What is faster?

Hi OpenCL community,

I want to ask your opinion about what is faster?

context: image filtering (convolution)

load from constant global variable (image vector) to private
process data in private memory
write in global

or

load from constant global variable to local memory
barrier to wait synchronization of local memory
process data from local
write result in global

I know that loading from global should be much slower and that I am loading the same data over and over in every work item, but the process is done in private which is much faster. In the other hand, I don’t know if waiting for the barrier can affect my performance and I also ignore a ratio (roughly) between the read/write speeds of global and local.

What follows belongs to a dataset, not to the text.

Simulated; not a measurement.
{"formula": "Cu2SiS3", "space_group": "Cc", "property": "electric field gradients and quadrupole couplings", "method": {"name": "r²SCAN", "program": "dft", "known_error": "In our tests on 74 crystals, 83 quadrupole couplings of various elements lay typically 10% from the measured ones, and within 25% four times in five, though small ones can be far off."}, "notes": ["The gradients are for atoms at rest. Vzz is the tensor's principal value of largest size. A coupling is the size of eQVzz/h, for the isotope's tabulated quadrupole moment Q (Stone, IAEA, INDC(NDS)-0833, 2021). A site's number counts its element's sites in the structure's order.", "The remaining notes are on the crystal's structure and ground state.", "A crystal with this formula and space group has been made, but this one began from another, predicted structure, and needn't have the same arrangement of atoms.", "r²SCAN puts Cu's and Ag's filled d levels too high, so such a compound's gap is typically 0.6 to 1.1 eV too narrow, and can close."], "caution": "Some of these results are doubtful; see the notes after them.", "structure": {"cell": {"a": 6.308, "b": 11.103, "c": 6.289, "beta": 71.7}, "sites": [["Cu", "4a", -0.0003, 0.0874, -0.0027], ["Cu", "4a", 0, 0.2549, 0.5], ["Si", "4a", 0.0215, 0.4152, 0.9771], ["S", "4a", 0.3716, 0.4158, 0.8803], ["S", "4a", 0.3868, 0.0757, 0.8526], ["S", "4a", 0.3821, 0.2387, 0.3797]], "relaxed_in": "r²SCAN", "starting_structure": "a calculated one from the Open Quantum Materials Database"}, "values": {"sites": {"Cu1": {"Vzz_1e21_V_per_m2": 3.61, "asymmetry": 0.57, "Vzz_axis": "at 60° to its shortest bond (to S)", "isotope": "63Cu", "quadrupole_coupling_size_MHz": 19.2, "highest_NQR_line_MHz": 10.1}, "Cu2": {"Vzz_1e21_V_per_m2": 1.73, "asymmetry": 0.21, "Vzz_axis": "at 74° to its shortest bond (to S)", "isotope": "63Cu", "quadrupole_coupling_size_MHz": 9.22, "highest_NQR_line_MHz": 4.65}, "Si": {"Vzz_1e21_V_per_m2": -3.36, "asymmetry": 0.66}, "S1": {"Vzz_1e21_V_per_m2": 10.4, "asymmetry": 0.15, "isotope": "33S", "quadrupole_coupling_size_MHz": 17.4, "highest_NQR_line_MHz": 8.73}, "S2": {"Vzz_1e21_V_per_m2": -10.3, "asymmetry": 0.81, "isotope": "33S", "quadrupole_coupling_size_MHz": 17.2, "highest_NQR_line_MHz": 9.52}, "S3": {"Vzz_1e21_V_per_m2": 10.6, "asymmetry": 0.14, "isotope": "33S", "quadrupole_coupling_size_MHz": 17.8, "highest_NQR_line_MHz": 8.94}}}, "ground_state": {"method": "r²SCAN", "program": "dft", "energy_above_hull_meV_per_atom": 6, "magnetic_order": "none"}, "notes_on_the_results": {"notes": ["By Löwdin's projections, Cu1's d orbitals hold 9.81 electrons, and dxy + dx²−y² − (dxz + dyz)/2 − dz² is +0.01, with z along the axis of Vzz; Cu2's d orbitals hold 9.81 electrons, and dxy + dx²−y² − (dxz + dyz)/2 − dz² is +0.01, with z along the axis of Vzz. These counts move charge from anions to cations, so they compare only between sites with like neighbours, and to about 0.03 electron. A positive imbalance makes Vzz more positive, but uneven p orbitals, which aren't counted, often outweigh it.", "Where the asymmetry is near 1, Vzz's sign and axis say little.", "The remaining notes are on the crystal's structure and ground state.", "The crystal's relaxation moved far from the starting structure."]}, "run_times": {"this_property": ["r²SCAN single point with electric field gradients (12 atoms, 192 k-points): 16 s on 4 vCPUs (AMD EPYC).", "r²SCAN single point (12 atoms, 192 k-points): 33 s on 4 vCPUs (AMD EPYC).", "Together these used 3.3 vCPU-minutes."]}}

I will appreciate if anyone can answer.

Thanks

LC

The second option is what I call “manual caching”. So when the accelerator has no cache, the second one runs faster. When the GPU is enough cache, then it won’t really matter. Not tested in a while, so not sure anymore: when using the CPU, the second version runs slower.

In most cases I found other reasons to be more important to use local mem.

[QUOTE=VincentH;30197]The second option is what I call “manual caching”. So when the accelerator has no cache, the second one runs faster. When the GPU is enough cache, then it won’t really matter. Not tested in a while, so not sure anymore: when using the CPU, the second version runs slower.

In most cases I found other reasons to be more important to use local mem.[/QUOTE]

Thanks VincentH

LC